To simulate a real fire, no one was notified.
“Why tell them? If you tell them, they won’t leave,” said Daniel Ho, senior health and safety officer for the University. “The intent is to have them leave.”
Ho and Chief of operations Andrew Yu, accompanied with a University police officer, conducted the drill by pulling a fire alarm in the south wing of the building.
Students and faculty lingered in hordes outside each exit, waiting for Ho and Yu to unscrew the pulled alarm and reset it. Officer Velez gave the all-clear at 7:50 p.m., after about 20 minutes of Ho and Yu struggling with the alarm.
“We turn the screw that’ll give us the position to flip it back,” Ho said. “(On) that one, the screw was stripped.”
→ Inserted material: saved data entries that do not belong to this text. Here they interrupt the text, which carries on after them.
Al5 As2 P3 [Imm2], (100) facet, 7.9 Å film | HSE06@PBE | E_vac − E_VBM 6.05 eV
Br1 Ga1 S1 [Pmmn], free-standing 2D crystal, 1 layer | PBE0@PBE | E_vac − E_VBM 7.32 eV
chalcopyrite CuInSe2, (110) facet, 10.2 Å film | PBE+D3(BJ) | E_vac − E_VBM 4.97 eV [experimental value: CuInSe2 (I-42d): ionisation energy = 5.65 eV (single crystal, (011) face, photoelectron spectroscopy)]
2H-MoTe2 [P63/mmc], free-standing 2D crystal, 1 layer | rev-vdW-DF2 | E_vac − E_VBM 5.06 eV [experimental value: MoTe2 (P63/mmc): ionisation energy = 4.9 eV ((0001) face, photoemission)]
Ag2 Ce1 Se4 Y1 [C2/m], (100) facet, 18.5 Å film | PBEsol | E_vac − E_VBM 3.81 eV
LiNbO3-type LiTaO3, (11-20) facet, 7.7 Å film | PBEsol | E_vac − E_VBM 7.04 eV
wurtzite BeO [P63mc], (11-20) facet, 10.8 Å film | SCAN | E_vac − E_VBM 7.74 eV
S2 Zr1, free-standing 2D crystal | r2SCAN | E_vac − E_VBM 6.64 eV
Ge2SSe [Pmc21], sheet, 1 layer | LDA | E_vac − E_VBM 5.09 eV [experimental value: Ge2SSe (alloy, Pnma): ionisation energy = 5.6 eV (XPS)]
anhydrite (CaSO4), (100) facet, 10.5 Å film | PBEsol0 | E_vac − E_VBM 9.08 eV
ZB GaAs, (110) facet, 12.1 Å film | PBE+D3(BJ) | E_vac − E_VBM 4.88 eV [experimental value: ionisation energy = 5.56 eV (single crystal, (110) face, cleaved surface, photoelectric yield)]
O4 Si1 Sn1 [P21], (100) facet, 9.3 Å film | PBEsol | E_vac − E_VBM 8.15 eV
Al2 Ga1 N3 [P3m1], (11-20) facet, 9.4 Å film | PBE+D3 | E_vac − E_VBM 5.63 eV
As2 In3 P1 [P3m1], (11-20) facet, 8.5 Å film | PBEsol | E_vac − E_VBM 5.01 eV
Cd1 Hg1 Se3 Zn1 [P3m1], (11-20) facet, 4.2 Å film | PBEsol | E_vac − E_VBM 5.64 eV
CrAsBr [P3m1], sheet, 2 layers | rev-vdW-DF2 (remark: doubtful) | E_vac − E_VBM 5.16 eV
Sn2Ge3SeTe4 [Cm], (010) surface, 4.2 Å film | r2SCAN (remark: doubtful: the k-mesh, or the interpolation on it, may be too coarse) | E_vac − E_VBM 4.58 eV
C2 Si1 Zr1 [R3m], (11-20) facet, 9.9 Å film | PBE0@PBE | E_vac − E_VBM 4.34 eV
Cd2 Mg1 Te3 [P3m1], (11-20) facet, 4.7 Å film | PBE | E_vac − E_VBM 5.59 eV
chalcopyrite AgGaSe2 [I-42d], (110) surface, 4.2 Å film | PBE0@PBE | E_vac − E_VBM 7.08 eV
Bi2 Br1 Cl5, free-standing 2D crystal | MS2 (remark: doubtful) | E_vac − E_VBM 7.71 eV
Al1 As3 Ga2 [Imm2], (100) facet, 8.0 Å film | PBE | E_vac − E_VBM 5.09 eV
Mg1 O2 Zn1, (110)-oriented film, about 8 Å thick ({100} on the underlying cubic axes) | PBE+D3 | E_vac − E_VBM 4.49 eV
CdZn2S2Se [Imm2], (100) surface, 4.0 Å film | HSE06@PBE | E_vac − E_VBM 6.56 eV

First-principles data

zinc aluminate spinel, +1.6% uniaxial strain along [001]; PET-OMat-S (machine-learned potential); directionally averaged lattice thermal conductivity κL at 300 K 20.99 W m⁻¹ K⁻¹; basal-plane (⊥ c) lattice thermal conductivity at T = 300 K 21.28 W m⁻¹ K⁻¹; phonon thermal conductivity along the c-axis at 300 K 20.41 W m⁻¹ K⁻¹; orientation-averaged phonon thermal conductivity at 300 K for isotopically pure material 21.54 W m⁻¹ K⁻¹; vs experimental value: unstrained ZnAl2O4 (Fd-3m): thermal conductivity = 27.3 W/(m K) (ceramic, 97.0% dense, xenon flash)
rock-salt strontium sulfide, at 4 GPa; PET-OMat-S (machine-learned potential); directionally averaged lattice thermal conductivity κL at 300 K 17.53 W m⁻¹ K⁻¹; orientation-averaged phonon thermal conductivity at 300 K for isotopically pure material 17.74 W m⁻¹ K⁻¹
BGaP2 (P3m1, trigonal), +1.2% biaxial strain in the (0001) plane; PET-OMat-S (machine-learned potential); directionally averaged lattice thermal conductivity κL at 300 K 36.72 W m⁻¹ K⁻¹; basal-plane (⊥ c) lattice thermal conductivity at T = 300 K 37.26 W m⁻¹ K⁻¹; phonon thermal conductivity along the c-axis at 300 K 35.63 W m⁻¹ K⁻¹; orientation-averaged phonon thermal conductivity at 300 K for isotopically pure material 38.67 W m⁻¹ K⁻¹
TiSiO4 (titanium orthosilicate) (I-4m2, tetragonal), +1.2% uniaxial strain along [110]; PET-OMat-S (machine-learned potential); directionally averaged lattice thermal conductivity κL at 300 K 15.82 W m⁻¹ K⁻¹; basal-plane (⊥ c) lattice thermal conductivity at T = 300 K 15.14 W m⁻¹ K⁻¹; phonon thermal conductivity along the c-axis at 300 K 17.20 W m⁻¹ K⁻¹; orientation-averaged phonon thermal conductivity at 300 K for isotopically pure material 15.91 W m⁻¹ K⁻¹
antifluorite Li2Te (Fm-3m); PET-OMAD-S+D3(BJ) (machine-learned potential); directionally averaged lattice thermal conductivity κL at 300 K 9.871 W m⁻¹ K⁻¹; orientation-averaged phonon thermal conductivity at 300 K for isotopically pure material 10.65 W m⁻¹ K⁻¹
zinc-blende boron nitride; GGA-PBEsol; directionally averaged lattice thermal conductivity κL at 300 K 887.9 W m⁻¹ K⁻¹; orientation-averaged phonon thermal conductivity at 300 K for isotopically pure material 1866 W m⁻¹ K⁻¹; vs experimental value: thermal conductivity = 760 W/(m K) (300 K)
zinc-blende aluminum phosphide (F-43m, cubic); GGA-PBEsol; directionally averaged lattice thermal conductivity κL at 300 K 86.43 W m⁻¹ K⁻¹; orientation-averaged phonon thermal conductivity at 300 K for isotopically pure material 86.43 W m⁻¹ K⁻¹; vs experimental value: thermal conductivity = 0.9 W/(cm K) (300 K)
ordered Mg0.5Zn0.5O (P4/mmm, tetragonal), +0.8% biaxial strain in the (110) plane; PET-MAD-S 1.6 (machine-learned potential); directionally averaged lattice thermal conductivity κL at 300 K 15.38 W m⁻¹ K⁻¹; basal-plane (⊥ c) lattice thermal conductivity at T = 300 K 16.85 W m⁻¹ K⁻¹; phonon thermal conductivity along the c-axis at 300 K 12.44 W m⁻¹ K⁻¹; orientation-averaged phonon thermal conductivity at 300 K for isotopically pure material 15.75 W m⁻¹ K⁻¹
zinc-blende cadmium telluride (F-43m, cubic), -2% uniaxial strain along [111]; PET-OMat-S+D3(BJ) (machine-learned potential); directionally averaged lattice thermal conductivity κL at 300 K 4.583 W m⁻¹ K⁻¹; basal-plane (⊥ c) lattice thermal conductivity at T = 300 K 4.690 W m⁻¹ K⁻¹; phonon thermal conductivity along the c-axis at 300 K 4.368 W m⁻¹ K⁻¹; orientation-averaged phonon thermal conductivity at 300 K for isotopically pure material 4.671 W m⁻¹ K⁻¹; vs experimental value: unstrained CdTe (F-43m): thermal conductivity = 8 W/(m K) (295 K); unstrained CdTe (cubic, F-43m): thermal conductivity = 6.3 W/(m K) (300 K); unstrained CdTe (sphalerite, F-43m): thermal conductivity = 5.85 W/(m K) (300 K)
AsKZn (P6_3/mmc, hexagonal), +1.5% uniaxial strain along [0001]; PET-OMat-S (machine-learned potential); directionally averaged lattice thermal conductivity κL at 300 K 3.076 W m⁻¹ K⁻¹; basal-plane (⊥ c) lattice thermal conductivity at T = 300 K 4.025 W m⁻¹ K⁻¹; phonon thermal conductivity along the c-axis at 300 K 1.178 W m⁻¹ K⁻¹; orientation-averaged phonon thermal conductivity at 300 K for isotopically pure material 3.121 W m⁻¹ K⁻¹
wurtzite gallium phosphide; PET-MAD-S 1.6+D3(BJ) (machine-learned potential); directionally averaged lattice thermal conductivity κL at 300 K 107.9 W m⁻¹ K⁻¹; basal-plane (⊥ c) lattice thermal conductivity at T = 300 K 110.4 W m⁻¹ K⁻¹; phonon thermal conductivity along the c-axis at 300 K 102.8 W m⁻¹ K⁻¹; orientation-averaged phonon thermal conductivity at 300 K for isotopically pure material 118.2 W m⁻¹ K⁻¹; vs experimental value: GaP (F-43m): thermal conductivity = 0.8 W/(cm K), thermal conductivity = 110 W/(m K) (298 K, undoped); GaP (cubic, F-43m): thermal conductivity = 0.77 W/(cm K), or 77 W/(m K) (300 K)
CdZnS2 (P63mc); PET-OMat-S (machine-learned potential); directionally averaged lattice thermal conductivity κL at 300 K 8.998 W m⁻¹ K⁻¹; basal-plane (⊥ c) lattice thermal conductivity at T = 300 K 8.812 W m⁻¹ K⁻¹; phonon thermal conductivity along the c-axis at 300 K 9.369 W m⁻¹ K⁻¹; orientation-averaged phonon thermal conductivity at 300 K for isotopically pure material 9.399 W m⁻¹ K⁻¹
layered lithium cobalt oxide, -1% biaxial strain in the (10-10) plane; PET-OMAD-S+D3(BJ) (machine-learned potential); directionally averaged lattice thermal conductivity κL at 300 K 36.58 W m⁻¹ K⁻¹; basal-plane (⊥ c) lattice thermal conductivity at T = 300 K 49.85 W m⁻¹ K⁻¹; phonon thermal conductivity along the c-axis at 300 K 10.04 W m⁻¹ K⁻¹; orientation-averaged phonon thermal conductivity at 300 K for isotopically pure material 37.55 W m⁻¹ K⁻¹; vs experimental value: unstrained LiCoO2 (R-3m): thermal conductivity = 4 W/(m K) (polycrystal, 280 K, steady-state)
zinc-blende ZnS (F-43m, cubic); GGA-PBEsol; directionally averaged lattice thermal conductivity κL at 300 K 44.78 W m⁻¹ K⁻¹; orientation-averaged phonon thermal conductivity at 300 K for isotopically pure material 52.00 W m⁻¹ K⁻¹; vs experimental value: thermal conductivity = 26.6 W/(m K) (sphalerite)
ordered AlP0.5As0.5 (P3m1, trigonal), +1.2% biaxial strain in the (11-20) plane; PET-OMat-S+D3(BJ) (machine-learned potential); directionally averaged lattice thermal conductivity κL at 300 K 46.55 W m⁻¹ K⁻¹; basal-plane (⊥ c) lattice thermal conductivity at T = 300 K 51.38 W m⁻¹ K⁻¹; phonon thermal conductivity along the c-axis at 300 K 36.89 W m⁻¹ K⁻¹; orientation-averaged phonon thermal conductivity at 300 K for isotopically pure material 46.55 W m⁻¹ K⁻¹
rock-salt strontium selenide; PET-OMat-S (machine-learned potential); directionally averaged lattice thermal conductivity κL at 300 K 12.19 W m⁻¹ K⁻¹; orientation-averaged phonon thermal conductivity at 300 K for isotopically pure material 12.90 W m⁻¹ K⁻¹
ringwoodite (magnesium orthosilicate), at 5 GPa; PET-MAD-S 1.6 (machine-learned potential); directionally averaged lattice thermal conductivity κL at 300 K 41.00 W m⁻¹ K⁻¹; orientation-averaged phonon thermal conductivity at 300 K for isotopically pure material 42.46 W m⁻¹ K⁻¹; vs experimental value: Mg2SiO4 (forsterite, Pnma) at ambient pressure: thermal conductivity = 5.1 W/(m K) (average value)
zinc-blende BeSe (F-43m), at 3 GPa; GGA-PBEsol; directionally averaged lattice thermal conductivity κL at 300 K 120.5 W m⁻¹ K⁻¹; orientation-averaged phonon thermal conductivity at 300 K for isotopically pure material 286.3 W m⁻¹ K⁻¹
Na2O (sodium oxide) (Fm-3m, cubic); PET-OMAD-S (machine-learned potential); directionally averaged lattice thermal conductivity κL at 300 K 6.631 W m⁻¹ K⁻¹; orientation-averaged phonon thermal conductivity at 300 K for isotopically pure material 6.632 W m⁻¹ K⁻¹
NaCl-type strontium oxide; GGA-PBEsol; directionally averaged lattice thermal conductivity κL at 300 K 12.43 W m⁻¹ K⁻¹; orientation-averaged phonon thermal conductivity at 300 K for isotopically pure material 12.47 W m⁻¹ K⁻¹; vs experimental value: thermal conductivity = 10 W/(m K) (ceramic, 298 K)
fluorite CdF2 (Fm-3m), at 6 GPa; PET-OMAD-S+D3(BJ) (machine-learned potential); directionally averaged lattice thermal conductivity κL at 300 K 7.581 W m⁻¹ K⁻¹; orientation-averaged phonon thermal conductivity at 300 K for isotopically pure material 7.626 W m⁻¹ K⁻¹; vs experimental value: CdF2 (Fm-3m) at ambient pressure: thermal conductivity = 4.4 W/(m K) (300 K, steady-state longitudinal heat flow)
NiP4Si3 (I-42m, tetragonal), +1% biaxial strain in the (001) plane; PET-MAD-S 1.6+D3(BJ) (machine-learned potential); directionally averaged lattice thermal conductivity κL at 300 K 27.23 W m⁻¹ K⁻¹; basal-plane (⊥ c) lattice thermal conductivity at T = 300 K 28.50 W m⁻¹ K⁻¹; phonon thermal conductivity along the c-axis at 300 K 24.70 W m⁻¹ K⁻¹; orientation-averaged phonon thermal conductivity at 300 K for isotopically pure material 27.99 W m⁻¹ K⁻¹; vs experimental value: unstrained NiP4Si3 (I-42m): thermal conductivity = 10 W/(m K) (polycrystal, 300 K, PPMS thermal transport option)
tetragonal rutile tin dioxide; PET-MAD-S 1.6 (machine-learned potential); directionally averaged lattice thermal conductivity κL at 300 K 42.86 W m⁻¹ K⁻¹; basal-plane (⊥ c) lattice thermal conductivity at T = 300 K 36.07 W m⁻¹ K⁻¹; phonon thermal conductivity along the c-axis at 300 K 56.44 W m⁻¹ K⁻¹; orientation-averaged phonon thermal conductivity at 300 K for isotopically pure material 45.46 W m⁻¹ K⁻¹; vs experimental value: thermal conductivity = 0.29 W/(cm K), or 29 W/(m K), thermal conductivity = 55 W/(m K) (rutile, in the basal plane), thermal conductivity = 51.4 W/(m K) (tetragonal, single crystal, along c, 298 K, laser flash)
ordered Ga0.5Al0.5N (P4/mmm, tetragonal), at 10 GPa; PET-OMat-S (machine-learned potential); directionally averaged lattice thermal conductivity κL at 300 K 32.68 W m⁻¹ K⁻¹; basal-plane (⊥ c) lattice thermal conductivity at T = 300 K 34.72 W m⁻¹ K⁻¹; phonon thermal conductivity along the c-axis at 300 K 28.59 W m⁻¹ K⁻¹; orientation-averaged phonon thermal conductivity at 300 K for isotopically pure material 33.00 W m⁻¹ K⁻¹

Within r²SCAN+rVV10, Ac2SI2 [R-3m] is found to have a mean Bader charge (Ac) of 1.64 e, a mean Bader charge (S) of -1.79 e and a mean Bader charge (I) of -0.74 e.
Within r²SCAN+rVV10, C₃₆H₂₈CuN₂O₂ [P1̄, no. 2] is found to have a mean Bader basin volume (N) of 12.8 Å³, a mean Bader basin volume (H) of 6.8 Å³, a mean Bader basin volume (Cu) of 12.5 Å³, a mean Bader basin volume (C) of 10.6 Å³ and a mean Bader basin volume (O) of 14.4 Å³.
EuY2Te4 [P2/m] was studied in r²SCAN+rVV10, where its formation energy equals -1.76 eV/atom.
AgF₈Rb₆ [P1̄, no. 2] was studied in HSE06, where its computed band gap equals 2.91 eV.
Within r²SCAN+rVV10, AsTe₃Zr₃ [P2₁/m, no. 11] is found to have a volume of 25.9 Å³/atom.
CaF₆Sn [Fm3̄m, no. 225] was studied in r²SCAN, where its mean Bader basin volume (Ca) equals 12.0 Å³, its mean Bader basin volume (Sn) equals 9.2 Å³ and its mean Bader basin volume (F) equals 17.5 Å³.
Within r²SCAN, LiCa2Pt4Ge3 [P-4m2] is found to have a formation energy of -0.87 eV/atom.
AgBr₃Mg [P3̄1m, no. 162] was studied in r²SCAN+rVV10, where its field gradient Vzz (Br) equals -11.7 ×10²¹ V/m², its field gradient's asymmetry (Br) equals 0.91, its quadrupole coupling size (Br) equals 87.2 MHz and its highest NQR line (Br) equals 49.3 MHz.
Within r²SCAN+U, Ni₃O₈Te [P2, no. 3] is found to have an elastic constant (C46) of -12.1 GPa.
3R-LiS₂Ti [R3̄m, no. 166] was studied in r²SCAN, where its absorption of a small sphere in water (400 to 700 nm) equals 4.5 μm²/μm³ and its absorption of a small sphere in water (700 to 1350 nm) equals 13 μm²/μm³.
Within r²SCAN, La2AgZn3Al4 [P-4m2] is found to have an absorption of a small sphere in water (400 to 700 nm) of 14 μm²/μm³ and an absorption of a small sphere in water (700 to 1350 nm) of 5.5 μm²/μm³.
AlCuNiZr [F4̄3m, no. 216] was studied in r²SCAN, where its nearest neighbours (Ni–Al) equals 2.66 Å, its nearest neighbours (Zr–Cu) equals 2.66 Å and its nearest neighbours (Zr–Ni) equals 2.66 Å.
Within r²SCAN, Na₁₀Sn₁₂Sr [I4̄3m, no. 217] is found to have a mean Bader basin volume (Na) of 11.8 Å³, a mean Bader basin volume (Sr) of 19.6 Å³ and a mean Bader basin volume (Sn) of 48.0 Å³.
C₈H₂₄Cl₂CuN₄O₈ [P1̄, no. 2] was studied in r²SCAN+rVV10, where its energy above hull equals 528 meV/atom, its cohesive energy equals 3.76 eV/atom and its density equals 1.84 g/cm³.
Within r²SCAN, SiTiZn₂ [P4/mmm, no. 123] is found to have a permittivity at 633 nm (ε1) of 10 and a permittivity at 633 nm (ε2) of 19.
SrZn2AlGe [I4mm] was studied in r²SCAN, where its interband ε2 (3 eV) equals 19 and its interband ε2 (5 eV) equals 5.2.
First-principles data

With r²SCAN+rVV10, we obtain for a Pca2_1 ZrO2 (001) slab in vacuum (6 cation layers) (polar axis along c, under -1.5% biaxial strain, 1 OH⁻ adsorbed on the positive surface and 1 H⁺ on the negative surface per 26 Å² cell) (remark: not checked against measurements; sensitive to the arrangement of H; the k-mesh can miss a band edge) a surface ionization energy at the positive end of the polarization of 6.18 eV, an ionization energy of the negative polar surface of 6.64 eV, an electron affinity (EA) on the face with positive polarisation charge of 2.85 eV, an electron affinity of the negative polar surface of 3.32 eV and a theoretical band gap Eg (counting any surface states) of 3.32 eV.

With r²SCAN+rVV10, we obtain for a free-standing (101) film of 6 cation layers cut from polar orthorhombic (Pca21) HfO2 (polar axis c, with 1 × (OH⁻ added on the positive face and H⁺ added on the negative face) per 36 Å² cell) (remark: not checked against measurements; sensitive to the arrangement of H; the k-mesh can miss a band edge) a surface ionization energy at the positive end of the polarization of 6.21 eV, an ionization energy of the negative polar surface of 6.09 eV, an electron affinity (EA) on the face with positive polarisation charge of 1.79 eV, an electron affinity of the negative polar surface of 1.67 eV and a theoretical band gap Eg (counting any surface states) of 4.42 eV.

Calculations on an isolated slab with 4 metal-atom layers built from bulk non-polar Pbcn Hf0.5Zr0.5O2 in the (100) orientation (hkl relative to a 4.9 Å × 5.7 Å × 5.2 Å cell, alternating Hf and Zr cation planes, unpassivated) with HSE06 on r²SCAN+rVV10 geometries (remark: not checked against measurements; the k-mesh can miss a band edge) yield an IP (average of both sides) of 8.31 eV, an electron affinity referenced to the mean vacuum level of the two surfaces of 2.81 eV and a theoretical band gap Eg (counting any surface states) of 5.50 eV.

With r²SCAN+rVV10, we obtain for an isolated slab of 4 cation layers cleaved from bulk rutile TiO2 (P42/mnm) along the (110) plane (+2% in-plane biaxial strain, unpassivated) (remark: the same calculation in HSE06 missed its lab check; the k-mesh can miss a band edge) an ionisation energy from the bulk band edge (mean of both faces) of 7.21 eV.

With one-shot HSE06 on r²SCAN+rVV10 orbitals and geometries, we obtain for an M-phase (P21/c) Hf0.5Zr0.5O2 (-111) film with 6 layers of metal ions and vacuum on both sides (Hf and Zr in alternate planes, bare, doped with 1 Ge for Hf per 44 Å² cell, dopants in the second cation layer) (remark: not checked against measurements; the k-mesh can miss a band edge) an IP (surface near the dopants) of 7.49 eV, an ionization energy (IE) on the side opposite the dopants of 7.59 eV, an electron affinity (EA) at the face closest to the dopants of 2.39 eV, an electron affinity of the far surface of 2.48 eV and a theoretical band gap Eg (counting any surface states) of 5.10 eV.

The unannounced drills, which occur once during the day and once during the night for each building, are not only about preparing those inside for an actual crisis but also to ensure the technology works.
“We try to see the whole system and the (evacuation),” Ho said. “We’re checking both.”
Even though SF State’s department of environmental health and occupational safety wants to prepare people for an actual fire or earthquake, not every class was willing to be interrupted.
“If there’s a real fire, then there’d be panic,” Ho said.